A family member who needs care. Some people end up leaving their job to help care for a spouse, parent or other family member who needs extra help. Nearly a quarter (23 percent) of early retirees left the workforce to help care for someone else. "Women will not only be the caretaker of their spouse at some point in their lives, but they also may be alone for a good number of years of their lives," says Mary Hunt, author of "The Smart Woman's Guide to Planning for Retirement." "Not only are we going to have to care for others, we are going to have to care for ourselves."

The death of a spouse. In addition to the obvious emotional toll, the death of a spouse can also complicate your retirement finances. If you were previously receiving two Social Security payments each month, you will now only get one that is equivalent to the higher earner's amount. Also, some pension and annuity payments could stop when the worker passes away if elections were not made to have payments continue for a surviving spouse.
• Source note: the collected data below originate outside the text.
With r²SCAN+rVV10, we obtain for trigonal Zr3Cd2Bi2S11 (P-3m1, no. 164) (metal: Al, role: anode) an average potential for aluminum uptake down to 0.05 V of 0.42 V, an Al storage capacity down to 0.05 V of 338 mAh/g and a ΔV/V0 after Al uptake to a lower cutoff of 0.05 V of 12 %. Calculations on orthorhombic IrNa2As (Cmcm, no. 63) with r2SCAN meta-GGA yield a ρ of 6.23 g cm⁻³, a decomposition energy (negative if stable) of 167 meV per atom, a cohesion energy of 3.31 eV atom⁻¹ and a DOS at the Fermi level of 0.19 per eV per atom. With r²SCAN+rVV10, we obtain for trigonal SnK2TeO6 (P-31c, no. 163) a ρ of 4.53 g cm⁻³ and a cohesion energy of 4.23 eV atom⁻¹. With r2SCAN meta-GGA, we obtain for tetragonal Co2MgY2 (P4/mbm, no. 127) a maximum atomic magnetic moment μ_max of 1.51 μB, a magnetization of 0.00 T, a Fermi-level spin polarization magnitude of 0.0 % and an energy gain of the FM state over the most stable alternative spin configuration of -12.6 meV per magnetic atom. Calculations on orthorhombic Cr2VSi6 (C222, no. 21) with DFT (PBE) yield a net spin moment of 0.00 μB/atom. Calculations on Li3LuF6 (R-3) with r2SCAN meta-GGA yield an atomic volume of 11.2 Å³/atom. With r2SCAN meta-GGA, we obtain for orthorhombic SnCaO3 (Pnma, no. 62) a ΔEf of -2.50 eV atom⁻¹. Calculations on tetragonal Tl5Se2I (I4/mcm, no. 140) with r²SCAN+rVV10 yield an atomic volume of 31.8 Å³/atom. With r²SCAN+U, we obtain for monoclinic MoK2F6 (C2/m, no. 12) a ΔEf of -2.95 eV atom⁻¹. With r2SCAN meta-GGA, we obtain for orthorhombic GaAu2BS4 (I222, no. 23) a ΔEf of -0.41 eV atom⁻¹. With r²SCAN+rVV10, we obtain for monoclinic Th2PbO5 (C2/m, no. 12) a net spin moment of 0.00 μB/atom. With r2SCAN meta-GGA, we obtain for rhombohedral UBaO4 (R-3m, no. 166) a ρ of 8.12 g cm⁻³, a decomposition energy (negative if stable) of 79 meV per atom and a cohesion energy of 6.51 eV atom⁻¹. As measured, UBaO4 (orthorhombic, Pbcm) has a density of 7.56 g/cm³ (298 K). Calculations on Y2CoGa8 (P4/mmm) with r2SCAN meta-GGA yield a ρ of 6.77 g cm⁻³, a decomposition energy (negative if stable) of 20 meV per atom, a cohesion energy of 3.72 eV atom⁻¹ and a DOS at the Fermi level of 0.33 per eV per atom. With r2SCAN meta-GGA, we obtain for tetragonal InBa3Se4Cl (I4/mcm, no. 140) a ρ of 5.18 g cm⁻³, a decomposition energy (negative if stable) of 10 meV per atom and a cohesion energy of 4.25 eV atom⁻¹. With r²SCAN+rVV10, we obtain for LuCuTe2 (R3m) a ΔEf of -0.97 eV atom⁻¹. Calculations on monoclinic BiTlK2Cl6 (P2_1/c, no. 14) with r²SCAN+rVV10 yield a ΔEf of -1.68 eV atom⁻¹. With r2SCAN meta-GGA, we obtain for tetragonal MoBe2ZnN4 (I-4, no. 82) an atomic volume of 9.8 Å³/atom. With r²SCAN+U, we obtain for monoclinic Mn3SiO8 (P2, no. 3) an atomic volume of 8.8 Å³/atom. With DFT (PBE), we obtain for scheelite-type WSrO4 a theoretical direct band gap of 4.45 eV. With r2SCAN meta-GGA, we obtain for tetragonal FeAgBa2O4 (P4/mmm, no. 123) a maximum atomic magnetic moment μ_max of 3.77 μB, a magnetization of 0.00 T and an energy gain of the FM state over the most stable alternative spin configuration of -220.6 meV per magnetic atom. Calculations on tetragonal VCrLiF6 (P4_2nm, no. 102) with r²SCAN+U yield a theoretical band gap of 1.14 eV. With r2SCAN meta-GGA, we obtain for monoclinic Al2YLa (P2_1/m, no. 11) a maximum atomic magnetic moment μ_max of 0.10 μB, a magnetization of 0.06 T, a Fermi-level spin polarization magnitude of 17 % and an energy gain of the FM state over the most stable alternative spin configuration of 10 meV per magnetic atom. With r2SCAN meta-GGA, we obtain for rhombohedral CrVB4 (R3m, no. 160) an atomic volume of 8.1 Å³/atom. With an optimally tuned hybrid (PBE-based), we obtain for orthorhombic CuY2KS4 (Cmcm, no. 63) a short-range HFX fraction αSR (tuned) of 33.8 % and a spread of the WF selected for tuning of 2.20 Å². With DFT (PBE), we obtain for orthorhombic NbLiCs2S4 (Fddd, no. 70) a ΔEf of -1.30 eV atom⁻¹. With r2SCAN meta-GGA, we obtain for tetragonal OsInO4 (I4_1md, no. 109) a maximum atomic magnetic moment μ_max of 1.16 μB and a magnetization of 0.00 T. Calculations on LiFe2RuO6 (R3) with r²SCAN+rVV10 yield a ΔEf of -1.60 eV atom⁻¹. Calculations on szomolnokite (FeSO4·H2O) (C2/c) (element: Fe) with r²SCAN+U+V (U and V by linear response) yield a maximum local magnetic moment (r2SCAN+U+V) of 3.51 μB. With r²SCAN+D4, we obtain for orthorhombic PClF2 (Pnma, no. 62) a ρ of 2.07 g cm⁻³ and a decomposition energy (negative if stable) of 51 meV per atom. With r2SCAN meta-GGA, we obtain for MnPdHg8 (I4mm) an atomic volume of 24.4 Å³/atom. With r²SCAN+rVV10, we obtain for monoclinic Be3O4BBr (C2, no. 5) a ΔEf of -2.54 eV atom⁻¹. Calculations on Ag2PtCl6 (P-31m) with DFT-LDA yield a ρ of 5.62 g cm⁻³.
| Formula | Space group | Case | Functional | Remark | Result | experimental value |
|---|---|---|---|---|---|---|
| Ga3Al2Sb5 | R3m | +4.5% biaxial strain in the (0001) plane | BLYP | - | computed VBM–CBM gap 0.00 eV | Al0.4Ga0.6Sb (alloy, F-43m): band gap 1.16 eV (300 K, cast ingot, p-type 8.6e17 to 2.8e18 cm-3, optical) |
| Fe2PtCo | Pmmm | - | PBE | - | heat of formation -0.09 eV per atom | - |
| cubic cadmium selenide | F-43m | +3% uniaxial strain along [001], other dimensions held | PBE | - | mean NN distance 2.713 angstrom; minimum first-shell distance around Cd 2.713 angstrom; largest Cd–ligand distance in the first coordination shell 2.713 angstrom | - |
| WMo3Ru4 | P-6m2 | - | MS2 | - | mean density of states in a window of roughly ±0.2 eV centred on EF 0.875 states/eV per atom | - |
| antimony trisulfide | - | nanosheet, +1.5% biaxial strain in its plane | PBE0@PBE | - | ionisation energy 6.07 eV | - |
| silver tantalate | R-3c | - | HSE06@PBE | - | computed Eg (direct) 3.868 eV | - |
| Ga8Ru4Gd | I4/mmm | +3% biaxial strain in the (001) plane, other dimensions held | PET-OMat-S (machine-learned potential) | - | energy difference ΔE with respect to the unstrained lattice 24.41 meV/atom; mean in-plane stress (negative in compression) 7.406 GPa | - |
| cubic cesium lead bromide | - | +1.6% uniaxial strain along [111] | PBE | - | cell volume per atom 43.5 Å3/atom | unstrained CsPbBr3 (Pm-3m): volume 40.45 Å³/atom (diffraction) |
| hexagonal nickel selenide | P6_3/mmc | -1% biaxial strain in the (11-20) plane | PBE | - | mean density of states in a window of roughly ±0.2 eV centred on EF 0.602 states/eV per atom | - |
| Hf2PbBaO6 | P4/mmm | -1% biaxial strain in the (001) plane | LDA | - | cell parameter a 4.043 angstrom; lattice parameter c 8.206 angstrom; ρ_calc 9.871 g/cm³; mean NN distance 2.195 angstrom; minimum first-shell distance around Hf 2.022 angstrom; largest Hf–ligand distance in the first coordination shell 2.071 angstrom | - |
| cadmium germanium nitride | R3m | on the lattice of CdSiN2 | PBEsol | doubtful | mean first-shell distance ⟨R⟩ for the Ge site 1.719 angstrom | - |
| La2Ti3AuSi4 | P-4m2 | - | LDA | - | ρ_calc 6.498 g/cm³; mean NN distance 2.640 angstrom; cell parameter a 4.108 angstrom; lattice parameter c 11.06 angstrom; ⟨dNN⟩ (Ti site, 4-fold coordination) 2.571 angstrom | - |
| NiTi2 | Fm-3m | - | PBE | - | mean density of states in a window of roughly ±0.2 eV centred on EF 1.825 states/eV per atom; Fermi velocity averaged over the Fermi surface 2.060 10⁵ m/s | - |
| PbBeSSe | P3m1 | - | PET-OMAD-S (machine-learned potential) | - | cell volume per atom 23.9 Å3/atom | - |
| anatase TiO2 | I41/amd | at 9 GPa | GFN1-xTB (tight binding) | - | cell volume per atom 9.5 Å3/atom | TiO2 (I41/amd) at ambient pressure: volume 11.17 Å³/atom (diffraction) |
| AlBSb2 | - | nanosheet | PBE+D3 | - | frequency of the lowest Γ-point optical mode (negative values denote imaginary frequencies) -114.6 cm^-1 | - |
| Ga4B3P7 | Cm | -1.5% uniaxial strain along [001] | PBE | doubtful | harmonic average of the effective mass of holes over crystal directions 0.268 m_0 | - |
| Ba2LaCu3O7 | Pmmm | +1.5% biaxial strain in the (001) plane | PBE | doubtful | mean density of states in a window of roughly ±0.4 eV centred on EF 0.408 states/eV per atom | - |
| ordered Sn0.1Si0.4Ge0.5 | I-4m2 | -3.6% biaxial strain in the (001) plane, other dimensions held | PBE | - | energy difference ΔE with respect to the unstrained lattice 32.61 meV/atom; mean in-plane stress (negative in compression) -6.755 GPa | - |
| HfSnO4 | Cmmm | +1% biaxial strain in the (001) plane | PBE | - | cell volume per atom 12.9 Å3/atom | - |
| L11 PtCu | R-3m | - | PBEsol | - | mean density of states in a window of roughly ±0.2 eV centred on EF 0.413 states/eV per atom; Fermi velocity averaged over the Fermi surface 7.553 10⁵ m/s; direction-averaged Drude plasma frequency 7.059 eV; in-plane Drude plasma frequency 7.906 eV; Drude plasma frequency for light polarized along c 4.946 eV; orientationally averaged ρλ figure of merit 8.116 10⁻¹⁶ Ω m² | - |
| PbInPt | Imma | - | PBE | - | mean density of states in a window of roughly ±0.2 eV centred on EF 0.264 states/eV per atom | - |
| ScH2F | P4/mmm | - | PW91 | - | elastic Debye temperature θD 525.5 K | - |
| LaY | P-6m2 | - | PET-OMAD-S (machine-learned potential) | - | cell volume per atom 32.8 Å3/atom | - |
| GeBiInTe4 | - | sheet | PBEsol | - | computed Eg (direct) 0.673 eV | - |
| TiAl2BaO6 | P4/mmm | - | rigid-ion Morse (force field) | - | cell volume per atom 10.7 Å3/atom | - |
| GaCe3 | Pm-3m | - | PBEsol | - | Fermi velocity averaged over the Fermi surface 1.325 10⁵ m/s; spin polarization near the Fermi level 15.31 % | - |
| TaHf3 | Pmm2 | - | MACE-MPA-0 (machine-learned potential) | - | cell volume per atom 21.3 Å3/atom | - |
| Nb3Zr2C2N3 | R3m | - | r2SCAN | - | heat of formation -1.30 eV per atom | - |
| WSiC2 | P3m1 | -1.2% biaxial strain in the (0001) plane | PBEsol | - | cell parameter a 3.051 angstrom; lattice parameter c 5.618 angstrom; ρ_calc 8.652 g/cm³; mean NN distance 1.919 angstrom; minimum first-shell distance around Si 1.859 angstrom; largest Si–ligand distance in the first coordination shell 1.935 angstrom | - |
| AlNa2BC2 | P-6m2 | - | MACE-MPA-0 (machine-learned potential) | - | heat of formation 0.36 eV per atom | - |
| ordered NaAgSe0.25S0.25Te0.5 | I4mm | +2.4% biaxial strain in the (001) plane | PBEsol | - | energy difference ΔE with respect to the unstrained lattice 3.824 meV/atom; mean in-plane stress (negative in compression) 1.161 GPa | - |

It's important for couples to make financial preparations for retirement that will last throughout both of your lifetimes.

[See: 13 Money Tips for Married Couples.]

Lackluster investment performance. A stock market dip in the early years of your retirement can have a devastating impact on your retirement finances for the rest of your life. "You need a diversified portfolio that provides enough exposure to the stock market that you will be able to keep up with inflation over the long haul, but not so much that you will find yourself panicking during the next stock market downtown," Rogers says. It's important to stress-test your retirement draw-down strategy to see what will happen to it if you develop a serious health problem or are forced into retirement early. The need for an adequate emergency fund doesn't end when you leave your job.